# [PROBLEM DESCRIPTION]
Go through the material below, find each line with the word "pure", and copy those lines.

-*-

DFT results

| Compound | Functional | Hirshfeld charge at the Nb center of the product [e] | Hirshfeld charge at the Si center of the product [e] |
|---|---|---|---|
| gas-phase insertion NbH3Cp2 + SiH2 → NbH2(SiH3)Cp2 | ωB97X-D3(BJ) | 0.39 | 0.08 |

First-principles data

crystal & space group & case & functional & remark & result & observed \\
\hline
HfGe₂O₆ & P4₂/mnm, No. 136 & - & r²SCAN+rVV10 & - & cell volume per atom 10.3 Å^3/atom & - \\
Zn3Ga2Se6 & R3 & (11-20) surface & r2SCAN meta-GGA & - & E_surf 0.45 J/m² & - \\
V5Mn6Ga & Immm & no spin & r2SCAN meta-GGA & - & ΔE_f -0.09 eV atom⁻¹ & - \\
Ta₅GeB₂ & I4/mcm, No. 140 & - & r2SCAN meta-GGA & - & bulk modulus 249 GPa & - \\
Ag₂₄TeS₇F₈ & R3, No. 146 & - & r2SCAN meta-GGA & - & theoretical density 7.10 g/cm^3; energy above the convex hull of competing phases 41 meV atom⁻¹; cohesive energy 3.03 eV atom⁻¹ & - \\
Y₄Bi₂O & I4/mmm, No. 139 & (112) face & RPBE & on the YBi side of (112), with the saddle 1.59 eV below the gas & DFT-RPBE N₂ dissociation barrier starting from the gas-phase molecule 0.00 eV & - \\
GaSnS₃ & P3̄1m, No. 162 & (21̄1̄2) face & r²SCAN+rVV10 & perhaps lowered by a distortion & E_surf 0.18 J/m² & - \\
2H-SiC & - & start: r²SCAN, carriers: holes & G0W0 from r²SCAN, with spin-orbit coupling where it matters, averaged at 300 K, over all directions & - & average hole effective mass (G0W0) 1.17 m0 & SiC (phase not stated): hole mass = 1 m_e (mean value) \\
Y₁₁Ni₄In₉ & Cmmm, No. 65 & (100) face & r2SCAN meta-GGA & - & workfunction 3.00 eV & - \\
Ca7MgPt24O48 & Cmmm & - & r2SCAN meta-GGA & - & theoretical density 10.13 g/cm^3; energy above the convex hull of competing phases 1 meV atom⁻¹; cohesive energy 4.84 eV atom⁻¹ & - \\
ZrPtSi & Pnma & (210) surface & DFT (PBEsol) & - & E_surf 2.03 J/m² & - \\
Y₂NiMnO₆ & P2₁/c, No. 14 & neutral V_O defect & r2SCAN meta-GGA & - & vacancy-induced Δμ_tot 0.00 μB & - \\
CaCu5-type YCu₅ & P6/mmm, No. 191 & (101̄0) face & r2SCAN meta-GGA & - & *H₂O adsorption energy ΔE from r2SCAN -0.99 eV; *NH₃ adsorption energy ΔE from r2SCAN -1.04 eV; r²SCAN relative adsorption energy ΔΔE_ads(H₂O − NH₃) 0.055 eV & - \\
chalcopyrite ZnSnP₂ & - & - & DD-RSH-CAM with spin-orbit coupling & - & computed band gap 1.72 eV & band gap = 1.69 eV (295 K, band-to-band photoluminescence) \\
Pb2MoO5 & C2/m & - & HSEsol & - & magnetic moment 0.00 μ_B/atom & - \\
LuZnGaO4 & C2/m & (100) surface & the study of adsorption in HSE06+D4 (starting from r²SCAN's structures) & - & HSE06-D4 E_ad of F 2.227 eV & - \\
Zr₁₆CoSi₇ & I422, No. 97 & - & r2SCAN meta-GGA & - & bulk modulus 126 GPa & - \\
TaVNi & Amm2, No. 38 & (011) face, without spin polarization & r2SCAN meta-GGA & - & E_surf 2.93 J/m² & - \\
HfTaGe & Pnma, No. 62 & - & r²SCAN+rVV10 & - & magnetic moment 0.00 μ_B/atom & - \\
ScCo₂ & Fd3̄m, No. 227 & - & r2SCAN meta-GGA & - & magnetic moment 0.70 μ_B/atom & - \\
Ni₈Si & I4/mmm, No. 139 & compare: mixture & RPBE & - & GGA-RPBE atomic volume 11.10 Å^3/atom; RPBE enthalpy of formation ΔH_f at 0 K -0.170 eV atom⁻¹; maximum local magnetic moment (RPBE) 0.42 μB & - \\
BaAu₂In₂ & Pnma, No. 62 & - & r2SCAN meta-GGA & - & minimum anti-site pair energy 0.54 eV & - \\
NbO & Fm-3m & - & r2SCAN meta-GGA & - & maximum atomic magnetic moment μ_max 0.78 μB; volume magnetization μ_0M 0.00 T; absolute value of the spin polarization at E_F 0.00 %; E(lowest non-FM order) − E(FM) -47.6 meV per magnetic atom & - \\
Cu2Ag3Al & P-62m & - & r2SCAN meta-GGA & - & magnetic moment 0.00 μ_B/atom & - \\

-*-

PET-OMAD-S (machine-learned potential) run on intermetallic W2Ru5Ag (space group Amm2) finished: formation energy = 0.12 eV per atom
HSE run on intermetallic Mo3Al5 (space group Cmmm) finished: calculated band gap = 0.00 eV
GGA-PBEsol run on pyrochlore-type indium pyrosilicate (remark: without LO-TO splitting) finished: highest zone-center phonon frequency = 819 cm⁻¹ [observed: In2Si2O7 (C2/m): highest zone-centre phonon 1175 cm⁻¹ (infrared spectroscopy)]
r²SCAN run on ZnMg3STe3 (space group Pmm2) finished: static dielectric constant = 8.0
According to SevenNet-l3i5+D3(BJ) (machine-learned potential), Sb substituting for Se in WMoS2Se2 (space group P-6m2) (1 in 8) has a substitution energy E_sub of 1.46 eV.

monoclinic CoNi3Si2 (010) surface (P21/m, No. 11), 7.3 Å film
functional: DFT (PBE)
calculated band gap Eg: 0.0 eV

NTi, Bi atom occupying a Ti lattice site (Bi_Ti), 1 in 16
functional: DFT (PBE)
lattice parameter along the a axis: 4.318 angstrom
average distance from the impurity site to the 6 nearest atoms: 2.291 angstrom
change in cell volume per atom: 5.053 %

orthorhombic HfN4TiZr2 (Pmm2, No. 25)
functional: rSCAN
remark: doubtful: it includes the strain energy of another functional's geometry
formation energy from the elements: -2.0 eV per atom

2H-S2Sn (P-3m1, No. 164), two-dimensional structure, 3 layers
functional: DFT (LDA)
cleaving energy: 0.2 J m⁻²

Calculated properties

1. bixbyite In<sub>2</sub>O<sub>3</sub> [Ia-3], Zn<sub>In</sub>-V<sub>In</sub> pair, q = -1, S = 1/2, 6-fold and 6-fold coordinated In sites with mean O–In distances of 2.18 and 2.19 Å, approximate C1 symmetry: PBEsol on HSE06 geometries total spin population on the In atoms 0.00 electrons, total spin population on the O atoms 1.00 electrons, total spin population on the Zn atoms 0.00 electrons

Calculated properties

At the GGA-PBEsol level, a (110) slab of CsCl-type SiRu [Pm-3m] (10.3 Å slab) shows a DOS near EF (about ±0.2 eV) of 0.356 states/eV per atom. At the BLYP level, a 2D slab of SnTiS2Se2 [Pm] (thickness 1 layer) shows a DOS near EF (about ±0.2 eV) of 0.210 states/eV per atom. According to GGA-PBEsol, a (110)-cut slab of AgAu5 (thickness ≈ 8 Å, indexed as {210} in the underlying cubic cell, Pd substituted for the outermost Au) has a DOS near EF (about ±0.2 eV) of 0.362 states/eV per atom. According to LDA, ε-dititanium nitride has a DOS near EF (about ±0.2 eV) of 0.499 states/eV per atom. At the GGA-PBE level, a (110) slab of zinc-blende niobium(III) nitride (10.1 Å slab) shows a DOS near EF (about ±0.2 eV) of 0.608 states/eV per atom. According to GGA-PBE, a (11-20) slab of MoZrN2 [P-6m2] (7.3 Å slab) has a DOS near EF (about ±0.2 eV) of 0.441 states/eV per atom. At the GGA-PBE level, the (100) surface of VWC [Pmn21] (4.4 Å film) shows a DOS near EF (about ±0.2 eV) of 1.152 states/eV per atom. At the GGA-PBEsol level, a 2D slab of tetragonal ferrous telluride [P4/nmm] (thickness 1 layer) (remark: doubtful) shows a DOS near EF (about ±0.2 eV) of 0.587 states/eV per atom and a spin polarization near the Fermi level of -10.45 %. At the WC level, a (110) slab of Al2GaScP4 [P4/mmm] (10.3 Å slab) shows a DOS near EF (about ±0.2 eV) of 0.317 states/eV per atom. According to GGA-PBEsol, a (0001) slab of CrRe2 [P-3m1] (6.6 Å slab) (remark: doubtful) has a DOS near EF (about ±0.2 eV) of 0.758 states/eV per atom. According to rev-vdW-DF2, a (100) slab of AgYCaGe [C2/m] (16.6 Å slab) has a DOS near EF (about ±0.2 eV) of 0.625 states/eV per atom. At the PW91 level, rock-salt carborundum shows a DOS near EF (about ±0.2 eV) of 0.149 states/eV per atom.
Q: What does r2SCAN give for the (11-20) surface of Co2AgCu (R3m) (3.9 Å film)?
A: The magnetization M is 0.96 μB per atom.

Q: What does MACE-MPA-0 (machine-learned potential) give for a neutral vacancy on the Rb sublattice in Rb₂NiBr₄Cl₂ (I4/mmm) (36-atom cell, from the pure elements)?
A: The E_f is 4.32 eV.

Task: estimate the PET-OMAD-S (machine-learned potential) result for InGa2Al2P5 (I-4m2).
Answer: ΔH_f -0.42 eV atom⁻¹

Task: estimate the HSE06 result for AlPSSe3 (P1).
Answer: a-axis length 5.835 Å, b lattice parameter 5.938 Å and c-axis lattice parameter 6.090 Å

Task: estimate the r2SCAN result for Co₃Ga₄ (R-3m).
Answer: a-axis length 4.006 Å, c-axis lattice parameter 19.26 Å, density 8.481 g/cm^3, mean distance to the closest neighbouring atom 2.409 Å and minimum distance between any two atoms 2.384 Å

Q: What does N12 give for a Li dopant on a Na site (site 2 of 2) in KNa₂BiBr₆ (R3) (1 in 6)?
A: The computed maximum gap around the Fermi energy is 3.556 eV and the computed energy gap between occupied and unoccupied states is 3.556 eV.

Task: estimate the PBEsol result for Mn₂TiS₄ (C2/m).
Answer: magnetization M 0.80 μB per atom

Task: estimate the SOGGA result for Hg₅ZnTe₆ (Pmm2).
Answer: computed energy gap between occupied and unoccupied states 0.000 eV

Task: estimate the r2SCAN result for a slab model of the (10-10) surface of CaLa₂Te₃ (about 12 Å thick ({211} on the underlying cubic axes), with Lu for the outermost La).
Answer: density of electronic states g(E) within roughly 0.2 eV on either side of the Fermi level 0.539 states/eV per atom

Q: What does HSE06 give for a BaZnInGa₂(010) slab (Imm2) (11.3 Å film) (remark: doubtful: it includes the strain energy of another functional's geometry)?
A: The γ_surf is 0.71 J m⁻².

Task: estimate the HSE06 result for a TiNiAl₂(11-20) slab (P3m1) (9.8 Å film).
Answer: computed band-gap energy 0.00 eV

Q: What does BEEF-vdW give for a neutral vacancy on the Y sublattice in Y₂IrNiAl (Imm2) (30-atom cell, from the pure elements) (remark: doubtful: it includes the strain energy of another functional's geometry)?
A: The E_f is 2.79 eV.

-*-

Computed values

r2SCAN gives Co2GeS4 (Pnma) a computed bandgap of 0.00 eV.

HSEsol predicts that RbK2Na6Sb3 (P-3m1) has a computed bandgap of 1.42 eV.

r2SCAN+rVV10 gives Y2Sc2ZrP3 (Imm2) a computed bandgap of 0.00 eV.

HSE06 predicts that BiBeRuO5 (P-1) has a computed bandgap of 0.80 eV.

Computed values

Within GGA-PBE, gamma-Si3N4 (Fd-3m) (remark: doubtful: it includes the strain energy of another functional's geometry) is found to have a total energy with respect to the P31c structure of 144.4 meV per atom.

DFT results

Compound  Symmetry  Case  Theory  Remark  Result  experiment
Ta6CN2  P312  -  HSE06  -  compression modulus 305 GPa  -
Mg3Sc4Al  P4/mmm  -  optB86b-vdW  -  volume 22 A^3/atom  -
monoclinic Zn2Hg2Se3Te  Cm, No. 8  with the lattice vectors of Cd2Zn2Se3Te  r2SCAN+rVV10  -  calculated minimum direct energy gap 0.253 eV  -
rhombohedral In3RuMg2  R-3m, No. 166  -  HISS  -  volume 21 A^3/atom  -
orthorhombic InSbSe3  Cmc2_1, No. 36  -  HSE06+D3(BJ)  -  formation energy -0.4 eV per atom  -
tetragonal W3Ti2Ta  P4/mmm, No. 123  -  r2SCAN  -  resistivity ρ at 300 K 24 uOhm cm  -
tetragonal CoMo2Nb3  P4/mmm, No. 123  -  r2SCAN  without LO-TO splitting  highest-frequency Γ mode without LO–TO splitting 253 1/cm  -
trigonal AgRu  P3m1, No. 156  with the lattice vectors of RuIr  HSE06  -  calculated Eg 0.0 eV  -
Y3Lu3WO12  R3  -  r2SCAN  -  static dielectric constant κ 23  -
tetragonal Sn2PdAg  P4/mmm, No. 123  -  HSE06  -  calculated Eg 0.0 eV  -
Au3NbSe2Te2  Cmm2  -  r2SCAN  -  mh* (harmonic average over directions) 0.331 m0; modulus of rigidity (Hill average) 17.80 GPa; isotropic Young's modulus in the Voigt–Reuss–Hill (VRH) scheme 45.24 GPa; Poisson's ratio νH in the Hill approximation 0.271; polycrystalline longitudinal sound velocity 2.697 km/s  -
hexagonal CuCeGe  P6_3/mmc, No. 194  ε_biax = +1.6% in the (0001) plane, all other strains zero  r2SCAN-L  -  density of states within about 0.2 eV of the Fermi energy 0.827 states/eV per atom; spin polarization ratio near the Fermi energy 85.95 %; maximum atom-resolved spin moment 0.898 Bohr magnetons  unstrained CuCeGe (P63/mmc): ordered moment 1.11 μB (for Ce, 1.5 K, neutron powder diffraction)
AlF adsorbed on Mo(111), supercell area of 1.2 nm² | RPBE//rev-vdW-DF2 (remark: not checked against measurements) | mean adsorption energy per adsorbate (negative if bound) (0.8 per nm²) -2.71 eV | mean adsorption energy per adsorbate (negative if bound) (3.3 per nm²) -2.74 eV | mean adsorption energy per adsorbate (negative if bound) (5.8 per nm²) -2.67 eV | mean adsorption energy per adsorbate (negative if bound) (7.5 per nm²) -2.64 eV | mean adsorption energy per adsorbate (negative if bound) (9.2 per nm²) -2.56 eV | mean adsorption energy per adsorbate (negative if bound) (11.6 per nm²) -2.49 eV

-*-

# [TASK RESULT]
Q: What does MACE-MPA-0 (machine-learned potential) give for a neutral vacancy on the Rb sublattice in Rb₂NiBr₄Cl₂ (I4/mmm) (36-atom cell, from the pure elements)?
Q: What does BEEF-vdW give for a neutral vacancy on the Y sublattice in Y₂IrNiAl (Imm2) (30-atom cell, from the pure elements) (remark: doubtful: it includes the strain energy of another functional's geometry)?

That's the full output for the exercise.